• Task objective:
Read the lines of the data below and retrieve those with "effective".

• Exercise data:

- W3Mo [Pm-3n]: HSE theoretical bandgap energy 0.00 eV
- MgTaNi2 [Fm-3m, No. 225]: DFT-LDA (remark: without LO-TO splitting) top zone-centre optical mode 333 1/cm
- Nb2MnVPt4 [Cmmm]: AM05 (remark: doubtful: it includes the strain energy of another functional's geometry) enthalpy of formation -0.54 eV/atom
- CaTe3 [Aea2, No. 41]: ωB97X (remark: doubtful) theoretical bandgap energy 4.62 eV
- AgHg2InSe4 [I-42m, No. 121]: PET-MAD-S 1.6 (machine-learned potential) frequency of the lowest Γ-point optical mode (negative values denote imaginary frequencies) 10.84 1/cm
- ordered Hf0.5Ti1.5Zr2N [Fmmm, No. 69]: PET-MAD-S 1.6 (machine-learned potential) aggregate shear-wave velocity VS 2.989 km/s, Debye temperature from elastic constants 387.6 K
- SrSbO2Cl [Cmcm]: r²SCAN+D3(BJ)-ATM electron effective mass 0.72 mₑ
- SrGa2P2 [R-3m, No. 166]: OFR2 theoretical bandgap energy 0.16 eV
- WRuIrRh [Pmmm, No. 47]: DFT-LDA theoretical bandgap energy 0.00 eV
- Zr3As [Pm-3n]: optPBE-vdW K0 104 GPa
- MgHgS2 [I-42d]: GGA-PBEsol K0 59 GPa
- Ga2TaSbO8 [Cmmm, No. 65]: GGA-PBEsol (remark: without LO-TO splitting) top zone-centre optical mode 816 1/cm
- HfNi2Ga [Fm-3m, No. 225]: GGA-PBEsol length of lattice vector a 5.994 Å, mass density 11.28 g/cm^3, mean nearest-neighbour distance 2.595 Å [measured: a = 6.045 Å (diffraction)]
- Li3NbTe4 [P-43m, No. 215]: r²SCAN hole effective mass (harmonic mean over directions) 1.198 mₑ
- VFePt2 [P4/mmm, No. 123]: r²SCAN (remark: doubtful; without LO-TO splitting) top zone-centre optical mode 235 1/cm
- ordered Li2Te0.5Se0.5S2 [C2/m, No. 12]: HSE theoretical bandgap energy 1.65 eV
- TaW3 [Immm], +2% biaxial strain in the (001) plane, other dimensions held: HSE electronic density of states near the Fermi level (within about 0.2 eV) 0.300 states/eV per atom, average band velocity magnitude at EF 8.259 10⁵ m/s, E_strain 25.89 meV per atom, mean in-plane stress (negative in compression) 12.24 GPa
- Na2RbRhCl6 [R3, No. 146]: r²SCAN (remark: doubtful) electron effective mass 3.54 mₑ
- NbWPd2 [Pmmm]: r²SCAN average volume per atom 15.6 Å³/atom
- BSe (boron monoselenide) [R-3m, No. 166]: PBEsol0 theoretical bandgap energy 3.45 eV
- CrIr3 [P2/m]: r²SCAN (remark: not the ground state) enthalpy of formation -0.14 eV/atom
- kesterite Ag2ZnSiS4, +1.6% uniaxial strain parallel to [110]: PET-OMat-S (machine-learned potential) frequency of the lowest Γ-point optical mode (negative values denote imaginary frequencies) 31.83 1/cm
- TiAlO3 [R-3]: DFT-LDA electronic density of states near the Fermi level (within about 0.2 eV) 0.454 states/eV per atom, spin polarization near EF 71.13 %, largest single-site spin moment (m_max) 0.810 Bohr magnetons
- Ra2YPO6 [Fm-3m]: r²SCAN theoretical direct band gap 4.930 eV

• Reply:
- SrSbO2Cl [Cmcm]: r²SCAN+D3(BJ)-ATM electron effective mass 0.72 mₑ
- Li3NbTe4 [P-43m, No. 215]: r²SCAN hole effective mass (harmonic mean over directions) 1.198 mₑ
- Na2RbRhCl6 [R3, No. 146]: r²SCAN (remark: doubtful) electron effective mass 3.54 mₑ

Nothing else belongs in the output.